Quantco / ndonnx

ONNX-backed array library that is compliant with the Array API standard.
https://ndonnx.readthedocs.io/
BSD 3-Clause "New" or "Revised" License
39 stars 0 forks source link

ndx.Array.shape should return a tuple #35

Closed cbourjau closed 2 months ago

cbourjau commented 3 months ago

While playing with ndonnx and the array-API compliant classes of scikit-learn I ran into some issue. One of them was that libraries may use code such as len(array.shape) to get the rank. While there is an explicit Array.ndim property, the former is a perfectly fine way to get the same information, too. In other cases, it may be necessary to get the number of features assuming a shape of (M, n_features) where n_features is statically known by calling array.shape[1]. Neither example currently works.

On the other hand, I realize that there are also use cases where we need the shape as a lazy array which is currently served by the Array.shape implemenation. We should maintain that functionality but under a different name in order to serve both use cases and to maintain compliance with the standard.

adityagoel4512 commented 3 months ago

It sounds reasonable to use ONNX shape inference to give a real tuple. The complication with shape inference is that it may give you some symbolic dimensions:

>>> ndx.array(shape=("N", "M"), dtype=ndx.utf8).spox_var()
<Var from spox.internal@0::Argument->arg of str[N][M]

To comply with the standard, we could set all symbolic dimensions to None. It might be worth checking if in practice people (e.g. scikit-learn where you investigated this) are checking for None dimensions but this is out of scope for ndonnx of course.

The other challenge is that there are some situations where even the rank is unknowable statically. Consider the following:

>>> x = ndx.array(shape=(2, 3), dtype=ndx.utf8)
>>> y = ndx.array(shape=("M",), dtype=ndx.int64)
>>> ndx.broadcast_to(x, y).spox_var()
<Var from ai.onnx@13::Expand->output of str[...]>

We would need to now raise in such situations (i.e. when shape inference gives us a None shape).

We currently have the ndonnx.additional.shape function that always provides a ndx.Array and is the better way to go about obtaining the dynamic shape anyway. It also should be overridable for custom dtypes. To that end, we should also consider offloading this calculation to the dtype itself so user-defined types may implement this however they see fit too.

cbourjau commented 3 months ago

To comply with the standard, we could set all symbolic dimensions to None

The standard mandates a shape of type Tuple[int | None, ...]. Rather than being non-compliant by adding str to the union, we should consider (a) upstreaming the new type signature to the standard and (b) adding a third shape-related variant to this package (ndonnx.additional in particular) that returns the full shape information with type tupel[int | None | str, ...].

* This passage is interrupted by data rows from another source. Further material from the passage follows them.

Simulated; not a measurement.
{"formula": "Mo3Os", "space_group": "Pm-3n", "property": "plasma frequency and Fermi velocity", "method": {"name": "r²SCAN", "program": "The DFT code and BoltzTraP2 26.3.1", "known_error": "In our tests on 28 metals, its plasma frequencies missed the measured ones by 13% in the median and were mostly too high, most of all in the magnets Fe and FeSn, at 1.7 and 2.6 times the measured."}, "notes": ["BoltzTraP2 interpolated the bands from 408 irreducible k-points. The sums over the Fermi surface are at 300 K, without spin–orbit coupling. The plasma frequency is Drude's, unscreened. All electrons are taken to have one mean free path λ, which isn't calculated. Correlations that make electrons heavier are left out."], "values": {"plasma_frequency_eV": 5.09, "rms_fermi_velocity_1e5_m_per_s": 4.14, "resistivity_times_mean_free_path_1e-16_ohm_m2": 8.31}, "structure": {"cell": {"a": 4.97}, "sites": [["Mo", "6c", 0.25, 0, 0.5], ["Os", "2a", 0, 0, 0]], "relaxed_in": "r²SCAN", "starting_structure": "a measured one from the Crystallography Open Database"}, "ground_state": {"method": "r²SCAN", "program": "dft", "energy_above_hull_meV_per_atom": 26, "magnetic_order": "none"}, "notes_on_the_results": {"notes": ["On their own k-mesh, these sums have 0.89 states per eV and atom at the Fermi level."]}, "run_times": {"this_property": ["r²SCAN single point with band energies, 3 runs (8 atoms, 500 k-points): from 9 s (bands at 40 k-points) to 14 s (bands at 168 k-points) on 4 vCPUs (AMD EPYC), summing to 34 s.", "r²SCAN single point with band energies, 4 runs (8 atoms, 500 k-points): from 8 s to 11 s (both of those: bands at 320 k-points) on 16 vCPUs (AMD EPYC), summing to 38 s.", "BoltzTraP2, band interpolation and Boltzmann transport, 4 runs (8 atoms): from 6 s (7 bands, 40 irreducible k-points) to 11 s (7 bands, 408 irreducible k-points) on 4 vCPUs (AMD EPYC), summing to 31 s.", "Together these used 14 vCPU-minutes."]}}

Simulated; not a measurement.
{"formula": "Gd2O2Se", "space_group": "P6_3/mmc", "property": "altermagnetism and spin splitting", "method": {"name": "r²SCAN", "program": "dft", "known_error": "Its classing of a given order agreed with a second analysis for all 137 antiferromagnets in our tests, so it is as sure as the calculated order and structure."}, "notes": ["These values belong to the calculated collinear order, which may well not be the real one, and another order would have others.", "The remaining notes are on the crystal's structure and ground state.", "The gap in r²SCAN is typically 20 to 30% too narrow, by our tests.", "r²SCAN can choose the wrong magnetic order, or give one to a crystal that really has none."], "structure": {"cell": {"a": 3.883, "c": 13.855}, "sites": [["Gd", "4f", "1/3", "2/3", 0.1045], ["O", "4f", "1/3", "2/3", 0.5627], ["Se", "2b", 0, 0, 0.25]], "relaxed_in": "r²SCAN", "starting_structure": "a calculated one from the Alexandria database"}, "values": {"is_altermagnet": false, "largest_spin_moment_within_a_sphere_μB": 6.86, "best_other_order_less_best_altermagnet_meV_per_magnetic_atom": -3.8}, "ground_state": {"method": "r²SCAN", "program": "dft", "energy_above_hull_meV_per_atom": 5, "magnetic_order": "antiferromagnetic"}, "notes_on_the_results": {"notes": ["In the calculated order, spins are opposed in 2/3 of the Gd–Gd pairs at 3.66 Å and in 2/3 at 3.88 Å. The real crystal's pattern can be another.", "It isn't an altermagnet, since a translation takes one spin's atoms to the other's, which makes the two spins' bands the same at every k-point. Of the orders that were searched, the best altermagnet lies 3.8 meV per Gd higher. That compares the best order of each sort on the structure and k-points of the search's rougher runs, and so leaves out what each gains by relaxing.", "The remaining notes are on the crystal's structure and ground state.", "The crystal lies 5 meV per atom above another structure of this formula, a measured one (COD 2310835) in space group P-3m1."]}}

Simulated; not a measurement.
{"formula": "Ag4TeSe5", "space_group": "I4/m", "property": "surface energy and work function", "of": {"face": "(1 0 1)", "termination": "half a plane of Se, with Ag at 0.49 Å and Se at 0.94 Å beneath it as cut"}, "method": {"name": "r²SCAN on a slab", "program": "dft"}, "notes": ["The cut leaves half of one plane on each side, and a face that ends in a whole plane can have very different values.", "The cut breaks 17.2 Ag–Se (2.78 to 2.88 Å) and 2.2 Te–Se (2.78 Å) bonds per nm², for the two new faces together.", "The slab is bare and stoichiometric. A learned potential (PET-OMat) chose its cut and starting positions, from which r²SCAN relaxed it.", "The values leave out spin–orbit coupling."], "caution": "Some of these results are doubtful; see the notes after them.", "structure": {"cell": {"a": 8.874, "c": 5.556}, "sites": [["Ag", "8h", 0.2031, 0.3951, 0], ["Te", "2a", 0, 0, 0], ["Se", "2b", 0, 0, 0.5], ["Se", "8h", 0.0896, 0.699, 0]], "relaxed_in": "r²SCAN", "starting_structure": "a calculated one from the Alexandria database", "slab": {"atoms": 60, "thickness_A": 14.1, "surface_cell": {"a": 6.86, "b": 13.73, "gamma": 99.4}}}, "values": {"surface_energy_J_per_m2": null, "work_function_eV": null}, "ground_state": {"method": "r²SCAN", "program": "dft", "energy_above_hull_meV_per_atom": 17, "magnetic_order": "none"}, "notes_on_the_results": {"notes": ["More than 3.5 Å below the face, neighbouring atoms move 0.7 Å against each other as the slab relaxes, so it may no longer be a piece of this crystal. So its figures are unreliable, and none is given as a value."], "on_the_method": {"known_error": "None applies, since it gives no value."}}, "run_times": {"this_property": ["The learned potential PET-OMat, first guess at the structure, which DFT may not use (10 atoms): 13 s on 4 vCPUs (AMD EPYC).", "The learned potential PET-OMat, screening and relaxations of candidate slabs, 3 runs (at most 112 atoms): from 78 s (1 face) to 9.8 min (14 faces) on 16 vCPUs, summing to 13 min.", "r²SCAN relaxation in a fixed cell, 4 runs (cell with vacuum): from 33 s (20 atoms, 49 k-points, 6 steps) to 9.9 min (60 atoms, 18 k-points, 20 steps) on 16 vCPUs (AMD EPYC), summing to 14 min.", "r²SCAN single point, 8 runs: from 31 s (20 atoms, 100 k-points, cell with vacuum) to 2.2 min (60 atoms, 32 k-points, cell with vacuum) on 16 vCPUs (AMD EPYC), summing to 8.9 min.", "Together these used 9.7 vCPU-hours.", "These runs were for 4 cuts of its faces together."]}}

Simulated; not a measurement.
{"formula": "CoTiO3", "space_group": "R-3", "property": "the optical frequencies, with the atoms that move in each", "method": {"name": "lattice dynamics at Γ, starting from the crystal as relaxed in optB88-vdW", "program": "VASP 6.6.1", "run_in": "optB88-vdW", "as_run": ["VASP calculated the vibrations at Γ from displacements in optB88-vdW, for the relaxed crystal, in its magnetic order."], "in_general": "The harmonic frequencies at the zone centre of the primitive cell are calculated in the ground state's own method and magnetic order, for a metal or an insulator. They leave out the longitudinal shift, anharmonicity and the rest of the zone, so they can't show that a crystal is stable. Against 15 or more crystals' measurements, r²SCAN's and HSE06's highest frequency was typically 2 or 3% off, more if soft. Our DFT code gives the force constants, or VASP the forces on displaced atoms, from which our own scripts take them. The scripts impose the crystal's symmetry and the acoustic sum rule, and find the modes."}, "notes": ["VASP calculated the vibrations at Γ from displacements in optB88-vdW, for the relaxed crystal, in its magnetic order."], "values": {"lowest_optical_vibration_at_Γ_in_cm⁻¹": 163, "highest_vibration_at_Γ_without_the_longitudinal_shift_in_cm⁻¹": 645}, "structure": {"cell": {"a": 5.053, "c": 13.916}, "sites": [["Co", "6c", 0, 0, 0.1471], ["Ti", "6c", 0, 0, 0.355], ["O", "18f", 0.0185, 0.3661, 0.9201]], "relaxed_in": "optB88-vdW", "starting_structure": "a measured one from the Crystallography Open Database"}, "notes_on_the_results": {"notes": ["Optical vibrations at Γ in cm⁻¹, each with the element that has the largest share of its kinetic energy: 163 (90% Co), 173 (×2, 88% Co), 223 (×2, 44% Ti), 225 (88% Ti), 244 (50% Co), 263 (×2, 95% O), 287 (×2, 75% O), 316 (×2, 54% Ti), 352 (56% O), 373 (99% O), 398 (×2, 93% O), 437 (×2, 70% O), 456 (98% O), 457 (70% O), 486 (×2, 87% O), 581 (×2, 87% O), 635 (95% O), 645 (99% O). In a polar crystal these are the transverse frequencies.", "Each element's frequency in cm⁻¹, if one of its atoms moved in every primitive cell, all in step, with the other atoms held, as a root mean square over sites and directions: Co 199, Ti 317 and O 428. The root mean square of all the frequencies at Γ, with the three acoustic ones as zero, is 372 cm⁻¹."]}, "run_times": {"this_calculation": ["VASP, optB88-vdW forces in one displaced cell for Γ phonons, 10 runs (20 atoms, 242 k-points, spin-polarised): 32 to 58 min each on 16 vCPUs, summing to 7.0 h."]}}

The other challenge is that there are some situations where even the rank is unknowable statically. Consider the following:

Are we not making the assumption that we always know the type and at least the rank of an array throughout the code base? I think we should indeed raise in such a situation.

adityagoel4512 commented 3 months ago

Rather than being non-compliant by adding str to the union, we should consider (a) upstreaming the new type signature to the standard and (b) adding a third shape-related variant to this package

I wasn't suggesting adding str to the union but rather to set those dimensions to None.

Upstreaming Tuple[int | str | None, ...] into the Array API standard as the type signature seems reasonable. I'm not too sure how symbolic dimensions work across other array libraries. JAX as an example seems to have something similar but it is probably worth asking a JAX expert if it is relevant: https://jax.readthedocs.io/en/latest/export/shape_poly.html#shape-polymorphism.

rgommers commented 3 months ago

One of them was that libraries may use code such as len(array.shape) to get the rank. While there is an explicit Array.ndim property, the former is a perfectly fine way to get the same information, too.

Using len is strictly worse and non-idiomatic I'd say, and it prevents keeping things lazy. I'd suggest changing the scikit-learn code.

The standard mandates a shape of type Tuple[int | None, ...].

For context: it was hard to settle on a sentinel for "unknown", because there were already deviations between libraries using None and nan (e.g., Dask uses the latter).

There's a few subtleties here, in particular: duck typing objects like tuple[int, int] should be fine, as long as the semantics don't change. This may be desirable not only for lazy execution, but e.g. to be able to keep everything on GPU. Such duck typing isn't really expressable with static typing, but if code works at execution time then it shouldn't matter that the int isn't actually a true integer.

It might be worth checking if in practice people (e.g. scikit-learn where you investigated this) are checking for None dimensions

It's rare in my experience - and when it's necessary it's typically for code that uses the size of a dimension for something conditional (if x.shape[1] < 5: ...), and that won't work with lazy execution anyway.

cbourjau commented 2 months ago

I reran the scikit-learn test suite after our latest ndonnx release. The "ValueError: Cannot convert Array of shape Array(dtype=Int64) to a bool" errors (example) originate from the here discussed shape issue.